ICML 2019 Expo Talk

July 23, 2023

Expo 2019 Schedule »

Arion: a next-generation distributed deep learning virtual machine

Sponsor: Petuum Inc.

Hao Zhang (Petuum)

Hao Zhang (Petuum)


"We present Arion, the next-gen distributed machine learning system developed in-house from Petuum. Arion is a system-model-algorithm codesigned distributed system. Arion draws insights from many past projects -- different models exhibit different runtime characteristics, and different learning algorithms may demonstrate different computational patterns, both demanding model and algorithm-aware system treatments for optimal distributed execution performance.
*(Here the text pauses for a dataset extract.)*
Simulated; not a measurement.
{"molecule": "GeCl2(OtBu)", "what": "The cross section and rate for the ionisation of (tert-butoxo)dichlorogermanium by electrons, with its polarisability, in the gas", "formula": "C4H9Cl2GeO", "ligands": {"OtBu": "tert-butoxo"}, "about": "Each species is calculated as one molecule in vacuum, in its lowest form found. Molecules are chosen to fill series, and some have never been made.", "series": ["The ions of MCl2(OtBu), in the gas", "The ions of GeCl2X, in the gas"], "method": {"structure": "The lowest form found of the neutral, a doublet, from starts that the learned potential OrbMol-v2 proposed. It was relaxed in ωB97X-D3(BJ), in PySCF.", "cross_section": "The binary-encounter-Bethe (BEB) model of Kim and Rudd (Phys. Rev. A 50, 3954), a formula with no fitted constant, on the binding and kinetic energies of Hartree–Fock orbitals from PySCF 2.15.1. Those are in def2-TZVP. The highest level is moved to ωB97M-V's vertical ionisation energy, and the others keep Hartree–Fock's, which are often too deep. The rates depend strongly on those levels, so they're rougher than the peak. It's the total over all the ions that a collision gives, but leaves out excitation followed by autoionisation. Atoms beyond Ne have that basis uncontracted, and SBKJC core potentials, after Huo and Kim (Chem. Phys. Lett. 319, 576). Ionisation from those cores is left out.", "dipole_and_polarisability": "ωB97M-V without its VV10 term, in PySCF, with all electrons in x2c-TZVPPall and diffuse functions. The polarisability is the electronic part alone, from the dipole in small static fields."}, "checks_against_measurements": ["On 21 measured peak cross sections of main-group molecules (organics, etchants and a few radicals), BEB is off by a mean of 1.41 Å² (15.7%), which passes the limit of 20% that was set beforehand, as do its trends. It had no case like this one, so this counts as unchecked.", "The rates, and the cross sections away from the peak, aren't checked.", "On 16 measured polarisabilities (of hydrides, halides, three metallocenes and OsO4), ωB97M-V is off by a mean of 0.31 Å³ (3.6%), which passes the limit of 6% that was set beforehand, as do its trends. It had no case like this one, so this counts as unchecked."], "vertical_ionisation_energy_eV": {"ωB97M-V": 8.9, "PBE0-D3(BJ)": 8.81, "r²SCAN-D4": 8.73, "B2GP-PLYP-D3(BJ)": 8.77}, "Hartree–Fock_orbitals_[binding_eV,kinetic_eV,electrons]": [[10.1, 26.8, 1, "moved to the ionisation energy"], [12.1, 42.8, 3], [12.5, 25.5, 3], [12.7, 34.7, 1], [13.0, 27.8, 2], [13.2, 24.5, 1], [13.3, 29.3, 1], [13.6, 24.6, 1], [13.8, 28.4, 1], [14.1, 34.8, 2], [14.3, 30.1, 3], [14.4, 35.3, 1], [14.6, 29.6, 1], [14.7, 32.9, 1], [15.0, 27.6, 1], [15.5, 29.1, 2], [15.6, 30.4, 2], [16.7, 24.4, 1], [17.2, 27.6, 1], [17.3, 32.0, 3], [17.6, 31.6, 1], [18.6, 31.1, 1], [19.3, 30.4, 1], [21.5, 38.4, 2], [25.8, 34.8, 4], [29.2, 26.6, 2], [29.3, 38.1, 1], [29.7, 16.0, 2], [30.3, 14.5, 1], [36.8, 66.8, 2], [306.0, 435.9, 8], [559.7, 794.4, 2]], "BEB_cross_section_Å²": {"10 eV": 0.108, "12 eV": 0.305, "15 eV": 1.79, "20 eV": 6.27, "30 eV": 13.0, "50 eV": 18.8, "70 eV": 20.1, "100 eV": 19.7, "200 eV": 15.6, "500 eV": 9.16, "1000 eV": 5.54}, "its_peak": {"eV": 76, "Å²": 20.2}, "BEB_rate_coefficient_for_Maxwellian_electrons_m³_per_s": {"kT = 2 eV": {"value": 3.1e-16, "with_the_methods'_highest_and_lowest_ionisation_energies": [3.1e-16, 3.2e-16]}, "kT = 3 eV": {"value": 2.9e-15, "with_the_methods'_highest_and_lowest_ionisation_energies": [2.9e-15, 2.9e-15]}, "kT = 5 eV": {"value": 2.2e-14, "with_the_methods'_highest_and_lowest_ionisation_energies": [2.2e-14, 2.2e-14]}, "kT = 10 eV": {"value": 1.3e-13, "with_the_methods'_highest_and_lowest_ionisation_energies": [1.3e-13, 1.3e-13]}}, "in_ωB97M-V": {"dipole_moment_D": 3.08, "mean_polarisability_Å³": 17.2}, "atoms_in_ωB97X-D3(BJ)_Å": "Ge 0.000 0.000 0.000; Cl -0.471 -2.092 0.049; Cl 1.000 0.499 1.859; C 1.972 1.250 -3.263; C 1.844 1.323 -1.742; C 3.215 1.247 -1.071; C 1.095 2.591 -1.325; O 1.094 0.141 -1.367; H 2.568 2.094 -3.642; H 2.466 0.311 -3.556; H 0.977 1.280 -3.734; H 3.720 0.310 -1.350; H 3.118 1.278 0.024; H 3.846 2.093 -1.389; H 1.635 3.486 -1.670; H 0.086 2.607 -1.767; H 1.009 2.661 -0.228", "run_times": ["ωB97X-D3(BJ) relaxations of a neutral species, with its vibrations, and its single points in four functionals and with spin–orbit coupling, and its ions at that structure, its Hartree–Fock orbitals and its dipole in small fields, in PySCF (17 atoms): 1,623 s on 8 vCPUs (AMD EPYC)."]}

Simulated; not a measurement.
{"formula": "CsSCN", "space_group": "Pnma", "property": "point defect", "of": {"defect": "interstitial H"}, "method": {"name": "HSE06 supercell at one k-point, with the atoms held where r²SCAN+rVV10 left them after a search in PBEsol, and corrected for its size", "program": "VASP 6.6.1, with our DFT code for the band gap and the permittivities, and pydefect 0.10.1 for the correction"}, "notes": ["Charges from +1 to −1 were calculated, in a supercell of 48 atoms whose images lie 10.0 Å apart. There, at one mean-value k-point, away from Γ, VASP relaxed eleven defect structures with PBEsol, and then, with r²SCAN+rVV10, the best at each charge that the defect held. A relaxation stops, often at its first step in the second functional, once it is predicted to gain under 4 meV more in the first or 8 meV in the second, and that gain is counted. One that runs out of steps may have up to 50 meV left. The size correction (after Kumagai and Oba) uses a static permittivity of 4.4 to 5.7 by axis.", "Only its likeliest places were calculated, so a lower one may have been missed. Only the nearest neighbours are listed, so longer bonds may be left out.", "The remaining notes are on the crystal's structure and ground state.", "The gap in r²SCAN+rVV10 is typically 20 to 30% too narrow, by our tests."], "caution": "Some of these results are doubtful; see the notes after them.", "structure": {"cell": {"a": 7.885, "b": 6.186, "c": 8.346}, "sites": [["Cs", "4c", 0.1768, 0.25, 0.1094], ["C", "4c", 0.1697, 0.25, 0.5605], ["N", "4c", 0.2845, 0.25, 0.4698], ["S", "4c", 0.0153, 0.25, 0.6906]], "relaxed_in": "r²SCAN+rVV10", "starting_structure": "a calculated one from the Materials Project"}, "values": {"host_band_gap_eV": 5.45, "stable_charges": [1, 0, -1], "transition_levels": [{"charges": "+1/0", "above_valence_band_eV": 2.81, "below_conduction_band_eV": 2.64}, {"charges": "0/-1", "above_valence_band_eV": 2.89, "below_conduction_band_eV": 2.56}]}, "ground_state": {"method": "r²SCAN+rVV10", "program": "our DFT code", "energy_above_hull_meV_per_atom": 9, "magnetic_order": "none"}, "notes_on_the_results": {"notes": ["VASP then ran HSE06 on three of the defect's structures and on the perfect cell, with the atoms held. Those are the states that were stable in r²SCAN or might become so, and the hybrid hasn't tested any other charge. The valence-band top is the perfect cell's highest level, moved by r²SCAN's step from its k-point to the true top, and the gap of 5.4 eV is HSE06's by our DFT code.", "As the Fermi level rises through the gap, the defect's charge goes from +1 to 0, then −1. (+1/0) lies 2.81 eV above the valence-band top and 2.64 eV below the conduction-band bottom. (0/−1) lies 2.89 eV above the valence-band top and 2.56 eV below the conduction-band bottom.", "Counting from the valence-band top, the study from r²SCAN+rVV10's energies, in the same gap, has (+1/0) at 2.70 eV; (0/−1) at 2.82 eV.", "At a charge of +1, it has 1 N at 1.06 Å. At a charge of 0, with one unpaired electron and 60% of the atoms' spin on one C, it has 1 N at 1.03 Å. At a charge of −1, it has 1 C at 1.13 Å.", "The charge 0 is stable by only 0.04 eV, which is within this method's error, so it may not be stable at all. HSE06 often makes so wide a gap too narrow, by a few tenths of an eV or, in the widest, by over 2 eV, so levels may lie further from one edge or both than is given, and one just inside the true gap may be missed."], "on_the_method": {"known_error": "This sort of defect wasn't checked systematically, but donors' levels deeper than 0.1 eV were 0.3 eV from measured ones on average, and anion vacancies' 0.5 eV."}}, "run_times": {"this_property": ["Our DFT code, r²SCAN single point, 2 runs (16 atoms): 10 s (24 k-points) and 18 s (96 k-points) on 4 vCPUs (AMD EPYC).", "Our DFT code, r²SCAN single point with band energies (16 atoms, 24 k-points, bands at 36 k-points): 7 s on 16 vCPUs (AMD EPYC).", "Our DFT code, r²SCAN single point with band energies, 2 runs (16 atoms, 24 k-points): 9 s (bands at 7 k-points) and 11 s (bands at 12 k-points) on 4 vCPUs (AMD EPYC).", "Our DFT code, HSE06 single point with band energies (16 atoms, 3×3×3 k-mesh, bands at 2 k-points): 81 s on 16 vCPUs (AMD EPYC).", "Our DFT code, r²SCAN single point with band energies (16 atoms, 54 k-points, bands at 4 k-points): 15 s on 4 vCPUs (AMD EPYC).", "Our DFT code, r²SCAN DFPT Γ-point phonons, permittivity and Born charges with their ground state (16 atoms, 24 k-points, further k-points of its own for the field's response): 32 s on 16 vCPUs (AMD EPYC).", "pydefect, finite-size charge corrections, 13 runs: 2 to 3 s each on 4 vCPUs, summing to 29 s.", "Its runs, timed or not, include those on the perfect crystal, and the semilocal search for the defect's structures."]}}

At a lower level, Arion supports a variety of communication primitives ranging from parameter server, MPI to Sufficient Factor broadcasting and ring allreduce. Given a piece of deep learning (DL) code (e.g., in TensorFlow or Pytorch), Arion analyzes and extracts the model definition and algorithms therein and cast them into an intermediate representation (IR) with distributed execution semantics. We designed and implemented a compiler within Arion to further optimize and translate the IR into a set of distributed execution strategies. We propose a variety of rules and machine learning-based methods to generate the optimal execution strategies depending on the given model, algorithm, cluster specifications, resource constraints, and beyond.

Interface-wise, Arion adopts the philosophy of minimizing users’ code modification, exposing a set of interfaces that allows distributing arbitrary single-node version TensorFlow or PyTorch code with little-to-zero modification.

The Arion discussion will also include a short a 5 - 10 mins of live showcasing of the usage and performance of Arion during the talk. "